Wa-shi no heki


Miyamori was invited by Hotel Karen on Qiandao Lake in China in 2018 to create an installation for their lobby space. Qiandao Lake is a man-made lake and reservoir, also known as Thousand Island Lake, on the Eastern coast of China. Hotel Karen is a modern hotel, embracing the nature of the lake as a classic getaway from the city. During its construction and expansion of the lake, surrounding low-elevation villages were evacuated. The villages were far less modern, running on older technology with no proper road names. Miyamori was inspired by the juxtaposition of a luxury modern hotel with a more classic village, and found objects in the evacuated sites where the village mountains had become small “islands.”

Many of the villages have been underwater for over 50 years, but the remains of their history still scattered the “islands” around Qiandao Lake. Miyamori thought about the time and space of the people that had been in the area in the past and the new modernization of the lake, the old and new lives of people at this site. She used old objects she had gathered around these “islands” and covered them in washi with tree rubbings from around the lake, embracing the history of the people.

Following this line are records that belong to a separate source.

Output of a DFT surrogate for materials that may not exist (not first-principles results)

[ML-RPBE] DyCuSn (Pm), (101) surface: RPBE-calculated adsorption energy E_ads for CO = -1.3 eV
[ML-r2SCAN+rVV10] triclinic C13H15N5O2S (#2): bulk modulus B = 13 GPa
[ML-r2SCAN meta-GGA] trigonal IrTl2F6 (#164): CBM effective mass = 33 m_0
[ML-r2SCAN+rVV10] monoclinic AlGa2SbTe3 (#8), (511) face: specific surface energy = 0.5 J/m²
[ML-r2SCAN with HSE06 band edges] monoclinic C8H7NO3S (#11), substitutional Si impurity at the N site (SiN) (remark: further charges may be stable): trap level E_t − E_v (+1/0) = 1.4 eV
[ML-r2SCAN meta-GGA] tetragonal LiBC (#109), (100) face: work function = 2.9 eV
[ML-r2SCAN, from the Fermi surface] Y11S14 (Cm): average plasma frequency = 2.5 eV
[ML-r2SCAN meta-GGA] monoclinic AlScZnO4 (#10): static dielectric constant = 14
CdGeP2 (I-42d), Mo_Ge center by ML-hybrid DFT (HSE06) (remark: further charges may be stable) => acceptor level (−1/0) above Ev 1.28 eV
Ba2SnOF6 (P2/c) by ML-hybrid DFT (HSE06) => optical permittivity ε_opt 2.40
CuAlSnS4 (I-4) by ML-r2SCAN+rVV10 => lattice contribution to the thermal conductivity at 300 K (directional average, single isotope per element, r2SCAN + BTE) 8.1 W/(m K)
Si/amorphous Si0.8Ga0.2O1.9 interface by ML-r2SCAN with hybrid band edges (remark: a learned potential made the glass; this method failed a lab check) => conduction band offset (Si0.8Ga0.2O1.9 relative to Si) 2.13 eV
Ta (P6/mmm), dilute Ca solute by ML-DFT (r2SCAN) => dissolution energy from the elemental solute 2.74 eV
SnI2 bilayer by ML-r2SCAN+rVV10 (remark: this method failed a lab check) => interfacial work of separation 0.186 J/m2
WRe8Mn intermetallic (Amm2) by ML-DFT (r2SCAN) => E_form 0.03 eV atom⁻¹
MgTi6Pt7 intermetallic (R-3), (0001)-oriented surface by ML-DFT (r2SCAN) => surface energy 1.51 J/m2
Ga2GeRu2Pb2O13 (R3m), temperature: 300 by ML-DFT (r2SCAN) => lattice contribution to the thermal conductivity at 300 K (directional average, single isotope per element, r2SCAN + BTE) 3.16 W/(m K)
EuAuSn intermetallic (Imm2) by ML-DFT (r2SCAN) => bare plasma frequency ωpl 2.32 eV
Ba8NiPd2 (C2/m) by ML-r2SCAN+rVV10 => E_form -0.17 eV atom⁻¹
lithium copper indium sulfide LiCuIn10S16 (P-4m2) by ML-DFT (r2SCAN) => lattice contribution to the thermal conductivity at 300 K (directional average, single isotope per element, r2SCAN + BTE) 3.6 W/(m K)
Learned estimates of DFT results (not first-principles results).

When In4GeAs2Se [I-4] is calculated with ML-r2SCAN+rVV10, the predicted band gap is 0.13 eV. We ran ML-r2SCAN+rVV10 on InP(100) covered by SrNb2O6(010) (remark: this method failed a lab check) and found that its work of separation is 0.82 J/m². When TaTiNiPd [Pmmm] is calculated with ML-r2SCAN, the shear modulus is 65 GPa. We ran ML-r2SCAN+rVV10 on the (11-20) facet of Bi3ScTe6 [R-3] (from the bulk band edges) and found that its ionization energy is 5.16 eV. When the (2-1-16) surface of MgPtCl6 [R-3] (from the bulk band edges) is calculated with ML-r2SCAN+U, the ionization energy is 8.05 eV. When the (101) facet of InB4Sb5 [I-4] is calculated with ML-r2SCAN+rVV10, the surface energy is 0.92 J/m². We ran ML-r2SCAN+rVV10 on C2H7GdO8S [P-1] (remark: without LO-TO splitting) and found that its highest zone-center phonon is 3703 cm⁻¹. When Pd(111) on K-ended KMgF3(001) (cubic perovskite structure) is calculated with ML-r2SCAN+rVV10 with HSE06 band edges, the electron barrier is 5.92 eV. When Na2SrSiO4 [I-42m] is calculated with ML-r2SCAN, the bulk modulus is 84 GPa. When Na2Te(111)/cubic HfO2(111), lattice match 2 is calculated with ML-r2SCAN+rVV10 with HSE06 band edges, the valence offset (film less substrate) is 3.07 eV. We ran ML-r2SCAN on the 6H-SiC(000-1)/MgRh interface and found that its interface energy is 1.15 J/m². When CaPt12Cu3 [P4/mmm] is calculated with ML-r2SCAN, the predicted band gap is 0.00 eV. When the Pt(001)/LaAlO3(10−10) interface is calculated with ML-r2SCAN+rVV10 (remark: this method failed a lab check), the work of separation is 1.30 J/m². We ran ML-r2SCAN on the (116) facet of Y4Ir3Zn [I4/mmm] and found that its work function is 3.22 eV. We ran ML-PBEsol on CaHf3S6 [C2/m] and found that its bulk modulus is 56 GPa. When the (20-1) surface of Cu2(OH)3F [P21/m] (from the bulk band edges) is calculated with ML-r2SCAN+rVV10, the ionization energy is 5.56 eV.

# Estimates from a network trained on simulations (not first-principles results)

We ran ML-r2SCAN with HSE06 band edges on the La2Ni3–ZnS(110) interface (remark: this method failed a lab check) and found that its n-type Schottky barrier is 0.9 eV.
We ran ML-r2SCAN with HSE06 band edges on the Pt2Si–AlN(000-1) interface (remark: this method failed a lab check) and found that its n-type Schottky barrier is 2.5 eV.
Formula  Space group  Theory  G-modulus [GPa]
Y7BeIr16O48  P31m  ML-r²SCAN  57
Cu$_{2}$MgSiSe$_{2}$S$_{2}$  C2  ML-r²SCAN  29
Ti$_{6}$In$_{2}$S  P$\bar{6}$2m  ML-r²SCAN  54
La$_{12}$Ni$_{6}$Sn  Im$\bar{3}$  ML-GGA-PBEsol  14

Task: estimate the ML-r2SCAN+rVV10 result for amorphous Ti₁₆.₃Si₉.₇Al₇La₁.₇O₆₅.₂ (remark: a learned potential made the glass).
Answer: Young's modulus 98 GPa

Task: estimate the ML-r2SCAN result for Ga₂RhBa [Cmcm].
Answer: compression modulus 57 GPa

Task: estimate the ML-HSE06 result for CrP₄N₁₂ [C2/c].
Answer: electronic part of the relative permittivity (εel) 5.40

Task: estimate the ML-r2SCAN result for NaBiSe2 [Fd-3m].
Answer: electronic part of the relative permittivity at the r²SCAN level 9.2

Task: estimate the ML-r2SCAN result for TaRhGe [F-43m] (at 300 K).
Answer: κL (isotopically pure) 32.2 W m-1 K-1

Task: estimate the ML-r2SCAN result for NiHg₄Ag₈Ge₃N₁₆ [P1].
Answer: estimated E_gap 0.06 eV

Q: What does ML-r2SCAN give for ScGaBa₂S₅ [Pm]?
A: The E_form is -2.00 eV per atom.

Q: What does ML-r2SCAN+rVV10 with HSE06 band edges give for the P2₁3 RuSi (110)/Fd3̄m Ag₂MoO₄ (110) interface, fit 2?
A: The barrier height for holes going from the film to the substrate is 1.58 eV.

amorphous As40Ge34In9Te17 by ML-r2SCAN+rVV10 (remark: a learned potential made the glass) → E-modulus 41 GPa
amorphous Mo48P40Ti12 by ML-r2SCAN (remark: a learned potential made the glass; the modulus is about 15% above a fully relaxed glass's) → E-modulus 186 GPa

ML-DFT-r2SCAN gives monoclinic CdS2O3·2H2O (No. 14) a c_v at 298 K of 0.662 J g⁻¹ K⁻¹.
ML-DFT-r2SCAN predicts that the (011) facet of monoclinic Mn1 O6 Pb1 Se1 (No. 14) has an occupied surface-state level above the bulk VBM of 0.278 eV.
ML-DFT-r2SCAN gives orthorhombic Hf2 Pd5 Pt5 (No. 65) an interband ε_2 at 0.5 eV of 57.
ML-r²SCAN+U+rVV10 gives Co2TaSbO6 (P21) a lowest energy among non-FM spin configurations, referenced to FM of -12 meV per magnetic atom.
ML-DFT-r2SCAN gives orthorhombic S3 Sb2 Si1 Y6 (No. 25) a 633 nm reflectance of 31.0 %.
ML-DFT-r2SCAN gives orthorhombic O9 Sr3 Ti2 Zr1 (No. 25) an electron DOS effective mass of 1.66 m0.
ML-DFT-r2SCAN predicts that tetragonal Co1 Cu1 Ge4 Ni2 (No. 99) has a d(log moment)/d(log volume) of 3.78.
ML-DFT-r2SCAN gives the (20-1) facet of monoclinic Ba2 F8 Sn1 (No. 12) a predicted band gap at the surface of 5.07 eV.
ML-DFT-r2SCAN predicts that trigonal Bi2 Li1 Pd1 (No. 164) has a ρ_calc of 9.5 g/cm3.
ML-DFT-r2SCAN gives KNaPtF6 (Cc) a bandgap calculated with spin–orbit coupling (SOC) of 3.02 eV.
ML-r²SCAN+rVV10 gives monoclinic Ag1 Au5 Se3 (No. 11) a 550 nm reflectance of 43.3 %.
ML-DFT-r2SCAN predicts that monoclinic Hg1 Lu2 O4 (No. 12) has a ΔH_f (incl. SOC) of -2.88 eV atom⁻¹.
ML-DFT-r2SCAN gives Sc4NiZn3 (P4/mmm) a lateral contraction ratio ν of 0.275.
ML-DFT-r2SCAN predicts that orthorhombic S1 Sc2 Y3 (No. 71) has a hyperbolic bandwidth of 0.000 eV.
ML-r²SCAN+rVV10 predicts that triclinic C16H10Rh3N7S3 (No. 1) has a v_l of 3.74 km s⁻¹.
ML-r²SCAN, of the electrons alone, at long wavelengths gives monoclinic Ga8 Mg1 Ni1 O14 (No. 15) a linear birefringence of 0.018.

Task: estimate the ML-r²SCAN+rVV10 result for Rb3ClO4 (space group Imm2).
Answer: estimated spin-orbit-corrected direct band-gap energy 3.52 eV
# Machine-learning estimates for materials that may not exist

Task: estimate the ML-r2SCAN+D4 result for a Pb₂Se₃(10-14) slab (R-3m).
Answer: surface energy 0.26 J/m2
Formula, Space group, System, Functional, Defect formation energy [eV]
Sr3AsN, Pnma, "neutral N vacancy, N-rich", ML-r²SCAN, 2.7
trigonal Li2Co12Ni7, "P-3m1, no. 164", "neutral Co-site vacancy, Co-rich", ML-r²SCAN, 1.3
Na2CrO3, Cc, "neutral O vacancy, O-rich", ML-r²SCAN, 4.5
Ti5Co8Cu2In5, I4/m, "neutral In vacancy, In-rich", ML-r²SCAN, 2.1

HfNb₂Cl₆ (132̄) surface (space group Cm, No. 8) by ML-r2SCAN+rVV10 → surface energy γ 0.33 J/m2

# Predictions of a model fitted to DFT for known or invented materials (not calculations)

V₂NbTlO₈ (space group Pnma, #62), oxygen self-interstitial (Oᵢ) | ML-hybrid DFT (HSE06) (remark: further charges may be stable) | (+/0) defect level above the top of the valence band 1.5 eV
Zr₇SiN₈ (space group Fm-3m, #225) | ML-DFT (r2SCAN) | average linear thermal expansion coefficient at 300 K 8 10⁻⁶/K
PtTl on amorphous HfO2 | ML-DFT (r2SCAN) (remark: a learned potential made the glass; this method failed a lab check) | effective metal work function 4.2 eV
InTl₆As₄Te₄ (space group F-43m, #216), (100) face | ML-r²SCAN+rVV10 | surface energy σ 0.3 J/m2
TlAs2O6 (space group P-31m), Ta on As's site, in the growth that favours it most | ML-r²SCAN with HSE06 band edges (remark: further charges may be stable) | E_form (E_F at midgap) 0.7 eV
SrIrAl6 (space group Pmma), (001) surface | an ML model of the study of adsorption in HSE06+D4 (starting from r²SCAN+rVV10's structures) | O* adsorption energy ΔE_ads (hybrid DFT, HSE06+D4) -2.2 eV
AgMg(110)/Mg₂SiO₄(100) interface | ML-r²SCAN+rVV10 with HSE06 band edges | electron barrier height 2.5 eV
InGaAs (In content 75%)/AlAs₀.₃₁₂₅P₀.₁₈₇₅Sb₀.₅ heterojunction (substrate: InP(001)) | ML-HSE06+SOC (remark: this method failed a lab check) | CBM of AlAs₀.₃₁₂₅P₀.₁₈₇₅Sb₀.₅ relative to In₀.₇₅Ga₀.₂₅As 0.9 eV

# A fitted model's guesses for real and hypothetical materials (not first-principles results)

the Ta2AlC/diamond(100) contact was studied in ML-r2SCAN with HSE06 band edges (remark: this method failed a lab check), where its Φ_Bn equals 3.91 eV.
ML estimates for possibly hypothetical materials (not first-principles results).

With ML-DFT-r2SCAN, we obtain for CdSc₂Pb₃(150) surface in #65 a work function Φ of 3.82 eV.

formula; symmetry; theory; cohesive energy [eV/atom]
calcium copper palladium phosphide CaCu5PdP2; P4/mmm, no. 123; ML-r2SCAN; 4.01
CNa2NdO7P; P2_1/m, no. 11; ML-r2SCAN; 5.67
Zn5In3Ir4Pt6Au2; Cmmm; ML-r2SCAN; 4.51
C5GeNa4; P-1, no. 2; ML-r2SCAN; 4.58
Cu3In16La2Pd5W9; P-4m2, no. 115; ML-r2SCAN; 4.42
potassium barium fluoride K2BaF4; Pbam, no. 55; ML-r2SCAN; 4.46
copper germanide Cu2Ge; P-3, no. 147; ML-r2SCAN; 3.79
GdNp2OP; P2_1/m, no. 11; ML-r2SCAN; 5.72
cadmium silver antimonide Cd14AgSb; P-6m2, no. 187; ML-r2SCAN; 1.67
scandium rhodium carbide Sc2RhC2; P4/mbm, no. 127; ML-r2SCAN; 6.42
indium iridium antimonide In2Ir5Sb; Pbam, no. 55; ML-r2SCAN; 5.39
O5SbV; P1, no. 1; ML-r2SCAN; 4.98
BeFNO3; R3, no. 146; ML-r2SCAN+rVV10; 4.51
cerium gadolinium chromium nitride CeGd3Cr2N6; Immm, no. 71; ML-r2SCAN; 5.74
copper antimonide CuSb2; Pnnm, no. 58; ML-r2SCAN; 2.93
B3LuN6SrTh; C2, no. 5; ML-r2SCAN; 6.51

In Chinese, 和氏之璧, or Washi-no-Heki, means “Mr. He’s Jade” or “Heshibi.” It is one of the most famous jades in Chinese history, polished into a ritual bi, pertaining a jade disk with a hole at its centre. It became an invaluable object during the Warring States, first being stolen from the Chu around the 4th century BCE, then into the hands of the Zhao, temporarily being traded from the Qin in 283 BCE. After the foundation of the Qin Dynasty, the jade became the Heirloom Seal of the Realm, where it was carved the Mandate from Heaven for Emperor Qin Shi Huang.

The history of the Heshibi is a part of Chinese folkore, passed down during the foundations of the country’s history. In Chinese, the character “和” sounds like “ka” whereas in Japanese it sounds like “wa.” In Japanese folklore, there is a story of Mr. Ka, paralleling that of the heirloom in China. The most valuable stone in Chinese history, the Heshibi jade, was given as the name of this work that used objects that were outcast and rubbish to many, yet could be polished and created as something of value, like the Heshibi jade.